* **EXERCISE BRIEF**
This task calls for copying each line below that contains "according".

* **EXTRACTED RECORDS**

Relaxed structures: ZrSi3C2Ge2

In ZrSi3C2Ge2, every Zr atom was replaced by Hf or Pb. Each began in the structure of ZrSi3C2Ge2, and the atoms and the lattice relaxed within its symmetry.

ZrSi3C2Ge2 (P3m1), unstable to distortion according to a learned potential, relaxed in PBEsol:
{"group": "P3m1", "cell": {"a": 3.19, "c": 13.54}, "sites": [["C", "1a", 0, 0, 0.4491], ["C", "1b", "1/3", "2/3", 0.2687], ["Ge", "1a", 0, 0, 0.0521], ["Ge", "1c", "2/3", "1/3", 0.7724], ["Si", "1a", 0, 0, 0.2333], ["Si", "1b", "1/3", "2/3", 0.4162], ["Si", "1c", "2/3", "1/3", 0.9454], ["Zr", "1a", 0, 0, 0.6149]]}

HfSi3C2Ge2 (P3m1), unstable to distortion according to a learned potential, relaxed in PBEsol:
{"group": "P3m1", "cell": {"a": 3.183, "c": 13.511}, "sites": [["C", "1a", 0, 0, 0.4509], ["C", "1b", "1/3", "2/3", 0.2694], ["Ge", "1a", 0, 0, 0.0518], ["Ge", "1c", "2/3", "1/3", 0.7711], ["Hf", "1a", 0, 0, 0.6147], ["Si", "1a", 0, 0, 0.2329], ["Si", "1b", "1/3", "2/3", 0.4167], ["Si", "1c", "2/3", "1/3", 0.9445]]}

PbSi3C2Ge2 (P3m1), unstable to distortion according to a learned potential, relaxed in PBEsol:
{"group": "P3m1", "cell": {"a": 3.164, "c": 14.914}, "sites": [["C", "1a", 0, 0, 0.4305], ["C", "1b", "1/3", "2/3", 0.2653], ["Ge", "1a", 0, 0, 0.0671], ["Ge", "1c", "2/3", "1/3", 0.8022], ["Pb", "1a", 0, 0, 0.5942], ["Si", "1a", 0, 0, 0.2314], ["Si", "1b", "1/3", "2/3", 0.3981], ["Si", "1c", "2/3", "1/3", 0.9633]]}
Relaxed point defects in InSeSb (P-3m1)

Each is one defect in a periodic cell, named by the atoms that it adds and removes. Nearby atoms may have rearranged, and its site needn't be the most stable one. Unless it was free, the lattice is the bulk crystal's, which may come from another functional.

One Se vacancy (In24Sb24Se23), relaxed in r2SCAN+rVV10:
71
Lattice="0 0 13.2586 12.1774 7.0306 0 -12.1774 7.0306 0" pbc="T T T"
In -6.029 3.495 1.428
In 6.029 3.495 1.428
In -8.12 7.032 1.406
In -4.012 6.989 1.428
In 0 7.028 1.406
In 4.012 6.989 1.428
In 8.12 7.032 1.406
In -2.017 10.607 1.428
In 2.017 10.607 1.428
In 0 0.382 1.452
In -1.699 3.324 1.452
In 1.699 3.324 1.452
Se -3.929 2.346 2.635
Se 3.929 2.346 2.635
Se -1.966 5.745 2.635
Se 1.966 5.745 2.635
Se -10.215 5.971 2.635
Se 10.215 5.971 2.635
Se -6.081 5.854 2.658
Se 6.081 5.854 2.658
Se -4.059 9.374 2.65
Se 0 9.384 2.658
Se 4.059 9.374 2.65
Sb -1.986 1.197 5.821
Sb 1.986 1.197 5.821
Sb 0 4.637 5.821
Sb -8.129 4.694 5.764
Sb -4.058 4.686 5.786
Sb 4.058 4.686 5.786
Sb 8.129 4.694 5.764
Sb -6.1 8.208 5.764
Sb -2.029 8.19 5.764
Sb 2.029 8.19 5.764
Sb 6.1 8.208 5.764
Sb 0 11.719 5.786
Sb -10.146 5.857 7.411
Sb -6.098 5.864 7.394
Sb -2.03 5.861 7.411
Sb 2.03 5.861 7.411
Sb 6.098 5.864 7.394
Sb 10.146 5.857 7.411
Sb -8.116 9.374 7.411
Sb -4.059 9.374 7.384
Sb 0 9.364 7.394
Sb 4.059 9.374 7.384
Sb 8.116 9.374 7.411
Sb 0 2.344 7.517
Se -8.1 4.677 10.632
Se 0 4.711 10.596
Se 8.1 4.677 10.632
Se -10.127 8.191 10.596
Se -6.071 8.192 10.632
Se -2.029 8.223 10.632
Se 2.029 8.223 10.632
Se 6.071 8.192 10.632
Se 10.127 8.191 10.596
Se -4.03 4.67 10.678
Se 4.03 4.67 10.678
Se 0 11.752 10.678
In 0 0.06 11.894
In -1.978 3.485 11.894
In 1.978 3.485 11.894
In -8.11 7.026 11.874
In -4.04 7.031 11.895
In 0 7.04 11.874
In 4.04 7.031 11.895
In 8.11 7.026 11.874
In -6.098 10.529 11.895
In 6.098 10.529 11.895
In -2.04 10.562 11.895
In 2.04 10.562 11.895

* **SOLUTION**
ZrSi3C2Ge2 (P3m1), unstable to distortion according to a learned potential, relaxed in PBEsol:
HfSi3C2Ge2 (P3m1), unstable to distortion according to a learned potential, relaxed in PBEsol:
PbSi3C2Ge2 (P3m1), unstable to distortion according to a learned potential, relaxed in PBEsol:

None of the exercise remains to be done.